Improved compatibility with old binaries through the new -features compile option

You can now link old C and C++ binaries (pre C/C++ 5.6) with new C and C++ binaries with no change of behavior for the old binaries. Use the -features=no%extinl compile option when you want compatibility between new binaries and old C and C++ binaries that contain extern inline functions.

 

To get standard-conforming behavior, old code must be recompiled using the current compiler.

Larger default stack size for slave threads

The default stack size for slave threads is now larger. All slave threads have the same stack size, which is four megabytes for 32-bit applications and eight megabytes for 64-bit applications by default. The size is set with the STACKSIZE environment variable.

Improved -xprofile (SPARC®)

The -xprofile option offers the following improvements:

  • Support for profiling shared libraries
  • Thread-safe profile collection using -xprofile=collect -mt
  • Improved support for profiling multiple programs or shared libraries in a single profile directory

With -xprofile=use, the compiler can now find profile data in profile directories that contain data for multiple object files with non unique basenames. For cases where the compiler is unable to find an object file's profile data, the compiler provides a new option -xprofile_pathmap=collect-prefix: use-prefix.

Support for UTF-16 string literals: -xustr

Specify -xustr=ascii_utf16_ushort if you need to support an internationalized application that uses ISO10646 UTF-16 string literals. In other words, use this option if your code contains a string literal composed of 16-bit characters. Without this option, the compiler neither produces nor recognizes 16-bit character string literals. This option enables recognition of the U"ASCII_string" string literals as an array of type unsigned short.
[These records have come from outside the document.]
Surrogate-model predictions for possibly hypothetical materials

Q: What does ML-DFT-r2SCAN give for Ba2Pd2Al [Pmmn]?
A: The ω$_p$ is 2.78 eV.

Task: estimate the ML-DFT-r2SCAN result for RhH$_3$ [#63].
Answer: ω$_p$ 3.78 eV

Task: estimate the ML-DFT-r2SCAN result for La$_2$RhMn$_6$ [#38].
Answer: ω$_p$ 1.61 eV

Task: estimate the ML-DFT-r2SCAN result for In$_3$Cu$_{20}$Ag$_3$Sn$_2$Au$_2$ [#148].
Answer: ω$_p$ 5.08 eV

Q: What does ML-DFT-r2SCAN give for WAl2 [Pnma]?
A: The ω$_p$ is 2.29 eV.

Q: What does ML-DFT-r2SCAN give for Nb$_2$AlSb$_3$ [#115]?
A: The ω$_p$ is 1.62 eV.

Q: What does ML-DFT-r2SCAN give for Mg$_3$AuGa [#221]?
A: The ω$_p$ is 6.34 eV.

Task: estimate the ML-DFT-r2SCAN result for Sr$_2$NiPt$_2$ [#43].
Answer: ω$_p$ 2.17 eV

Q: What does ML-DFT-r2SCAN give for MgN$_3$P$_4$ [#13]?
A: The ω$_p$ is 1.89 eV.

Task: estimate the ML-r²SCAN+rVV10 result for Mg$_3$NiSb [#176].
Answer: ω$_p$ 3.36 eV

Task: estimate the ML-DFT-r2SCAN result for Ba$_{10}$Sr$_4$Ta$_6$CuO$_{31}$ [#164].
Answer: ω$_p$ 0.46 eV

Task: estimate the ML-DFT-r2SCAN result for Ag5ZnAl2 [Pbam].
Answer: ω$_p$ 7.56 eV

Task: estimate the ML-DFT-r2SCAN result for Ba$_4$Hf$_3$AlGa$_4$Ni$_{12}$ [#187].
Answer: ω$_p$ 3.14 eV

Q: What does ML-DFT-r2SCAN give for ordered Hf$_{0.5}$Ti$_{0.5}$Fe$_2$ [#194]?
A: The ω$_p$ is 3.38 eV.

Q: What does ML-DFT-r2SCAN give for Sc$_2$ZnF [#38]?
A: The ω$_p$ is 3.18 eV.

Q: What does ML-DFT-r2SCAN give for CaMg$_3$Ag$_4$ [#123]?
A: The ω$_p$ is 6.87 eV.

Q: What does ML-DFT-r2SCAN give for HfMg2Zr25Al8 [P4/nmm]?
A: The ω$_p$ is 2.46 eV.

Q: What does ML-DFT-r2SCAN give for LaNiRhAs$_2$ [#129]?
A: The ω$_p$ is 3.50 eV.

Task: estimate the ML-DFT-r2SCAN result for Nb$_2$Zn$_3$ [#139].
Answer: ω$_p$ 4.76 eV

Task: estimate the ML-DFT-r2SCAN result for Sr2SbPt2Au [P-3].
Answer: ω$_p$ 3.56 eV

Q: What does ML-DFT-r2SCAN give for Sr$_3$Hf$_5$Zn$_4$P$_3$ [#194]?
A: The ω$_p$ is 2.16 eV.

Q: What does ML-DFT-r2SCAN give for GeRh$_{12}$Al$_6$ [#87]?
A: The ω$_p$ is 2.89 eV.

Q: What does ML-DFT-r2SCAN give for Ti$_5$PtV$_2$ [#6]?
A: The ω$_p$ is 1.91 eV.

Q: What does ML-DFT-r2SCAN give for Y3Zr3CoSb2 [P-62m]?
A: The ω$_p$ is 2.36 eV.

Task: estimate the ML-DFT-r2SCAN result for Ca$_2$FeCu$_3$Ge$_4$ [#189].
Answer: ω$_p$ 2.88 eV

Task: estimate the ML-DFT-r2SCAN result for Hf$_4$SnS$_8$ [#71].
Answer: ω$_p$ 2.84 eV

Task: estimate the ML-DFT-r2SCAN result for Y5Mg4Ru4 [I4/mmm].
Answer: ω$_p$ 2.86 eV

Task: estimate the ML-DFT-r2SCAN result for NbMn$_3$Pt$_{12}$ [#123].
Answer: ω$_p$ 3.89 eV

Task: estimate the ML-DFT-r2SCAN result for Pd$_2$CuZn$_9$ [#123].
Answer: ω$_p$ 8.05 eV

Task: estimate the ML-DFT-r2SCAN result for Bi$_3$Mo$_{39}$Pt$_2$W$_9$ [#166].
Answer: ω$_p$ 3.72 eV

Q: What does ML-DFT-r2SCAN give for Pd$_3$Rh$_4$Ga [#166]?
A: The ω$_p$ is 4.63 eV.

Task: estimate the ML-DFT-r2SCAN result for MnIr$_7$Pd$_5$Pt$_5$ [#146].
Answer: ω$_p$ 3.58 eV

Estimates from a network trained on simulations (not simulated directly).

According to ML-HSE06, AgNbF6 in #132 has an estimated minimum direct band gap of 4.9 eV.

According to ML-r2SCAN, SbSeO5 in P1 has a cohesive energy with SOC of 3.6 eV atom⁻¹.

Since such strings are not yet part of any standard, this option enables recognition of non-standard C.

Automatically generated precompiled headers

This release of the C compiler expands the precompiled header facility to include an automatic capability on the part of the compiler to generate the precompiled header file. You still have the option to manually generate the precompiled header file, but if you are interested in the new capability of the compiler, see the explanation for the -xpch option in the cc(1) manpage for more information. See also the CCadmin(1) manpage.


TABLE 2-2 lists the new features of the C compiler that support faster compilation.
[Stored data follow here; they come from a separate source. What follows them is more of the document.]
S12H8CaN2O6 (space group P21/c)
functional: ML-r²SCAN+rVV10
conduction-band effective mass: 6.7 mₑ

palladium(111) on tantalum nitride (10−11) (ε-TaN structure)
functional: ML-r²SCAN+rVV10
remark: this method failed a lab check
work of separation: 3.66 J m-2

amorphous (ZnO)0.802(In2O3)0.114(Ga2O3)0.084
functional: ML-r²SCAN+rVV10
remark: a learned potential made the glass
energy of formation: -1.66 eV/atom

In4Mn7PbAg4Te16 (space group I-4)
functional: ML-HSEsol
predicted VBM–CBM gap: 1.13 eV

β-Ga1.75In0.25O3/β-Ga0.75Al1.25O3 heterojunction grown on β-Ga2O3(001)
functional: an ML model of a dielectric-dependent hybrid+SOC
remark: this method failed a lab check
conduction band offset ΔEc (positive if lower in β-In0.25Ga1.75O3): 1.25 eV

AlY3S6 (space group Cmc21), absolute temperature 300 K
functional: ML-r²SCAN+rVV10
isotope-pure lattice thermal conductivity (LTC): 3.7 W/(m K)

gallium antimonide/Cd0.9375Zn0.0625Se heterojunction grown on GaSb(001)
functional: ML-HSE06+SOC
remark: this method failed a lab check
valence band offset ΔEv (positive if lower in Zn0.0625Cd0.9375Se): 1.42 eV

Cu3Ga8ZnO16 (space group Imma), absolute temperature 300 K
functional: ML-r²SCAN+U
isotope-pure lattice thermal conductivity (LTC): 12.7 W/(m K)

Output of a DFT surrogate for known or invented materials (not first-principles results):

Formula, Theory, Remark, Barrier height for holes going from KNdS2 to MgF2 [eV]
MgF2 (110) with a KNdS2 (10-14) overlayer, ML-r2SCAN+rVV10 with HSE06 band edges, 4f levels left out, 5.18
Surrogate-model predictions for known or invented materials.

1. Cu3Al(100) [Pmmn] on MgO(11-20) [P6_3mc]: ML-r2SCAN+rVV10 (remark: this method failed a lab check) work of separation 1.30 J/m2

TABLE 2-2 Enhanced Hardware Platform Support

Feature

Description

More flags to support SPARC® platforms

The -xchip and -xtarget options now support ultra3i and ultra4 as values so you can build applications that are optimized for the UltraSPARC IIIi and UltraSPARC IV processors.

More flags to support x86 platforms

The C compiler supports new flags for -xarch, -xtarget, and -xchip compile options for code that will run on x86 platforms. These new flags are designed to take advantage of Pentium 3 and Pentium 4 chips in combination with Solaristrademark software support for sse and sse2 instructions on the x86 platform. The new flags are as follows:

  • -xchip=pentium3 optimizes for Pentium 3 style processor
  • -xchip=pentium4 optimizes for Pentium 4 style processor
  • -xarch=sse adds the sse instruction set to the pentium_pro instruction set architecture
  • -xarch=sse2 adds the sse2 instruction set to those permitted by sse
  • -xtarget=pentium3 sets -xarch=sse, -xchip=pentium3, and -xcache=16/32/4:256/32/4
  • -xtarget=pentium4 sets -xarch=sse2, -xchip=pentium4, and -xcache=8/64/4:256/128/8

You can determine which combination of options is appropriate for your compilation by following these guidelines:

  • If you are building an application to run on a Pentium 3 or Pentium 4 machine with Solaris 9 update 6 or later, compile with -xtarget=pentium3 or -xtarget=pentium4, as appropriate.
  • If you are building an application to run on a Pentium 3 or Pentium 4 machine with Solaris 9 update 5 or earlier, set -xarch=pentium_pro (not pentium3 or pentium4 as you might expect) because the Solaris 9 update 5 or earlier operating systems do not support sse and sse2 instructions. Set -xchip and -xcache to the same values that are used when
    -xtarget=pentium3
    or -xtarget=pentium4, depending on the target machine.
  • If you are building on the target machine, specifying -fast, -xarch=native, or -xtarget=native will automatically expand to the appropriate -xchip, -xarch, and -xtarget flag settings described above.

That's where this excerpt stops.